Gay marriage had been debated in the abstract, allowing opponents to depict it as dangerous, he argued. What the legal strategy needed was real couples to place before the courts. The plan should be to marry first and then fight the legal battle.

More than 3,000 same-sex marriages later, that decision has opened the door to what could be a crucial legal test.

"In a way it feels like the dam broke," said Jon W. Davidson, senior counsel at Lambda Legal, the nation's largest lesbian and gay legal advocacy group.

San Francisco's actions were deliberately planned with the courts in mind, according to lawyers who were involved in the discussions.

Five couples -- whose stories would present the gay rights argument in the most sympathetic manner -- would be chosen as test cases. Leading national gay rights lawyers would be recruited to assist the city. The first marriages would be performed on a day when courts were closed, to ensure that opponents would not be able to block the move before the weddings were solemnized.
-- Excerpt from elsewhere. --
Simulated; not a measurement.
{"formula": "Ca4Pd4Sn3", "space_group": "C2/c", "property": "Mössbauer parameters", "of": {"nucleus": "119Sn"}, "method": {"name": "r²SCAN", "program": "dft", "known_error": "In our tests its isomer shifts missed 27 measured ones by 0.12 mm/s on average, and its splittings were typically a quarter off, and too large for tin(II)."}, "notes": ["The parameters are for atoms at rest. Velocities are for the γ ray of 23.87 keV. The splitting has the sign of eQVzz, for the excited level's tabulated quadrupole moment Q of −132 mb (Stone, IAEA, INDC(NDS)-0833, 2021). A site's number counts its element's sites in the structure's order.", "The isomer shift is against CaSnO₃ or SnO₂, from the density at the nucleus by a straight line that is fitted to the measured shifts of 27 sites. How well it ranks similar crystals hasn't been tested.", "Spin–orbit coupling is left out, which can move the gradients at and beside Sn. In our tests it moved some heavy elements' by next to nothing, and Bi's in Bi₂Se₃ by over half."], "structure": {"cell": {"a": 22.021, "b": 5.923, "c": 8.332, "beta": 110.06}, "sites": [["Ca", "8f", 0.0646, 0.1539, 0.1658], ["Ca", "8f", 0.172, 0.3876, 0.9003], ["Pd", "8f", 0.0612, 0.372, 0.5156], ["Pd", "8f", 0.2224, 0.1488, 0.319], ["Sn", "4e", 0, 0.658, 0.25], ["Sn", "8f", 0.1676, 0.1179, 0.5576]], "relaxed_in": "r²SCAN", "starting_structure": "a guess, made by putting other elements into another crystal's structure, and relaxing or resizing it with learned potentials"}, "values": {"sites": {"Sn1": {"isomer_shift_mm_per_s": 1.72, "quadrupole_splitting_mm_per_s": -0.6, "Vzz_1e21_V_per_m2": 6.9, "asymmetry": 0.57, "Vzz_axis": "at 63° to its shortest bond (to Pd)"}, "Sn2": {"isomer_shift_mm_per_s": 1.73, "quadrupole_splitting_mm_per_s": -0.46, "Vzz_1e21_V_per_m2": 5.25, "asymmetry": 0.56, "Vzz_axis": "at 67° to its shortest bond (to Pd)"}}, "mean_isomer_shift_mm_per_s": 1.73}, "ground_state": {"method": "r²SCAN", "program": "dft", "energy_above_hull_meV_per_atom": 0, "magnetic_order": "none"}, "notes_on_the_results": {"notes": ["By Löwdin's projections, Sn1's valence shell holds 1.42 s and 3.24 p electrons, of which the p orbital along the axis of Vzz holds 1.03 electrons, and the two across it 1.10 each on average; Sn2's valence shell holds 1.38 s and 3.21 p electrons, of which the p orbital along the axis of Vzz holds 1.04 electrons, and the two across it 1.09 each on average. These counts move charge from anions to cations, so they compare only between sites with like neighbours, and to about 0.03 electron. In our tests an imbalance of under 0.2 electron followed the gradient poorly. In a few test crystals an s electron was worth about +3.6 mm/s of shift, and a p electron −0.4."]}, "run_times": {"this_property": ["r²SCAN single point with electric field gradients, 2 runs (22 atoms): 23 s (200 k-points) and 31 s (405 k-points) on 16 vCPUs (AMD EPYC).", "r²SCAN single point (22 atoms, 200 k-points): 41 s on 16 vCPUs (AMD EPYC).", "Together these used 25 vCPU-minutes."]}}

To win, gay rights advocates must still persuade the California Supreme Court to invalidate the state's family law, which limits marriage to "a man and a woman." That remains a high hurdle, legal experts believe.

On Friday, Gov. Arnold Schwarzenegger delivered a stern letter to state Atty. Gen. Bill Lockyer, directing him to take "immediate action" to stop same-sex marriages in San Francisco. Hallye Jordan, Lockyer's spokeswoman, said the attorney general planned to seek a judgment in the court case.

Largely, the gay-marriage proponents' legal strategy has been carried out without a hitch. Foes have gone to court four times in the last nine days seeking to block San Francisco's actions. Each time they have lost, and the long line of couples seeking to wed has continued to move forward.